• INSTRUCTIONS FOR THE TASK:
Word for word, repeat each entry that follows.

• DATASET RECORDS:
ScSnO4B (No. 62)
functional: DFT-HSE06
calculated smallest direct band-gap energy E_g,dir: 3.94 eV

Cd2LiBrCl4 (No. 8)
functional: r²SCAN+D4
calculated smallest direct band-gap energy E_g,dir: 3.79 eV

ZrSF2 (No. 12)
functional: DFT-HSE06
calculated smallest direct band-gap energy E_g,dir: 3.29 eV

GeICl (Pnma)
functional: DFT-r2SCAN
calculated smallest direct band-gap energy E_g,dir: 2.59 eV

Au3RbSe2 (No. 164)
functional: DFT-HSE06
calculated smallest direct band-gap energy E_g,dir: 2.55 eV
calculated E_gap with SO coupling: 1.73 eV

CuAu-ordered GaCuS2 (No. 115), no spin
functional: DFT-HSE06
calculated smallest direct band-gap energy E_g,dir: 1.74 eV
theoretical density: 4.33 g/cm³
observed: GaCuS2 (chalcopyrite, I-42d): band gap 2.38 eV (298 K), density 4.38 g/cm³ (298 K)

PbClF (P-62m)
functional: DFT-HSE06
calculated smallest direct band-gap energy E_g,dir: 4.39 eV
theoretical density: 7.16 g/cm³
energy relative to competing phases: 94 meV per atom
observed: PbClF (P4/nmm): band gap 5.2 eV (single crystal, reflection spectroscopy); PbClF (matlockite, P4/nmm): density 7.111 g/cm³ (X-ray density)

KAgCrO4 (Cmcm)
functional: DFT-HSE06
calculated smallest direct band-gap energy E_g,dir: 2.68 eV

First-principles data

With optB88-vdW, we obtain for TaMoN2 [P-6m2] an electronic density of states near the Fermi level (within about 0.2 eV) of 0.378 states/eV per atom. Calculations on a (10-10)-oriented slab of Ti2NiAl3 (about 9 Å thick (on the ordered crystal's own axes), with Pt for the outermost Al) with WC yield an electronic density of states near the Fermi level (within about 0.2 eV) of 0.971 states/eV per atom, a spin polarization around the Fermi energy of -10.48 % and a highest spin moment of any atom of 0.433 μ_B. With LDA, we obtain for Fe5Pt4Pd [P4/mmm] an electronic density of states near the Fermi level (within about 0.2 eV) of 0.703 states/eV per atom, a spin polarization around the Fermi energy of -47.14 % and a highest spin moment of any atom of 2.965 μ_B. With HISS, we obtain for the CaMnSb2(100) surface [P4/nmm] (4.3 Å film) (remark: not the ground state) an electronic density of states near the Fermi level (within about 0.2 eV) of 0.118 states/eV per atom and a highest spin moment of any atom of 4.473 μ_B.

• SOLUTION TO THIS TASK:
ScSnO4B (No. 62)
functional: DFT-HSE06
calculated smallest direct band-gap energy E_g,dir: 3.94 eV

Cd2LiBrCl4 (No. 8)
functional: r²SCAN+D4
calculated smallest direct band-gap energy E_g,dir: 3.79 eV

ZrSF2 (No. 12)
functional: DFT-HSE06
calculated smallest direct band-gap energy E_g,dir: 3.29 eV

GeICl (Pnma)
functional: DFT-r2SCAN
calculated smallest direct band-gap energy E_g,dir: 2.59 eV

Au3RbSe2 (No. 164)
functional: DFT-HSE06
calculated smallest direct band-gap energy E_g,dir: 2.55 eV
calculated E_gap with SO coupling: 1.73 eV

CuAu-ordered GaCuS2 (No. 115), no spin
functional: DFT-HSE06
calculated smallest direct band-gap energy E_g,dir: 1.74 eV
theoretical density: 4.33 g/cm³
observed: GaCuS2 (chalcopyrite, I-42d): band gap 2.38 eV (298 K), density 4.38 g/cm³ (298 K)

PbClF (P-62m)
functional: DFT-HSE06
calculated smallest direct band-gap energy E_g,dir: 4.39 eV
theoretical density: 7.16 g/cm³
energy relative to competing phases: 94 meV per atom
observed: PbClF (P4/nmm): band gap 5.2 eV (single crystal, reflection spectroscopy); PbClF (matlockite, P4/nmm): density 7.111 g/cm³ (X-ray density)

KAgCrO4 (Cmcm)
functional: DFT-HSE06
calculated smallest direct band-gap energy E_g,dir: 2.68 eV

First-principles data

With optB88-vdW, we obtain for TaMoN2 [P-6m2] an electronic density of states near the Fermi level (within about 0.2 eV) of 0.378 states/eV per atom. Calculations on a (10-10)-oriented slab of Ti2NiAl3 (about 9 Å thick (on the ordered crystal's own axes), with Pt for the outermost Al) with WC yield an electronic density of states near the Fermi level (within about 0.2 eV) of 0.971 states/eV per atom, a spin polarization around the Fermi energy of -10.48 % and a highest spin moment of any atom of 0.433 μ_B. With LDA, we obtain for Fe5Pt4Pd [P4/mmm] an electronic density of states near the Fermi level (within about 0.2 eV) of 0.703 states/eV per atom, a spin polarization around the Fermi energy of -47.14 % and a highest spin moment of any atom of 2.965 μ_B. With HISS, we obtain for the CaMnSb2(100) surface [P4/nmm] (4.3 Å film) (remark: not the ground state) an electronic density of states near the Fermi level (within about 0.2 eV) of 0.118 states/eV per atom and a highest spin moment of any atom of 4.473 μ_B.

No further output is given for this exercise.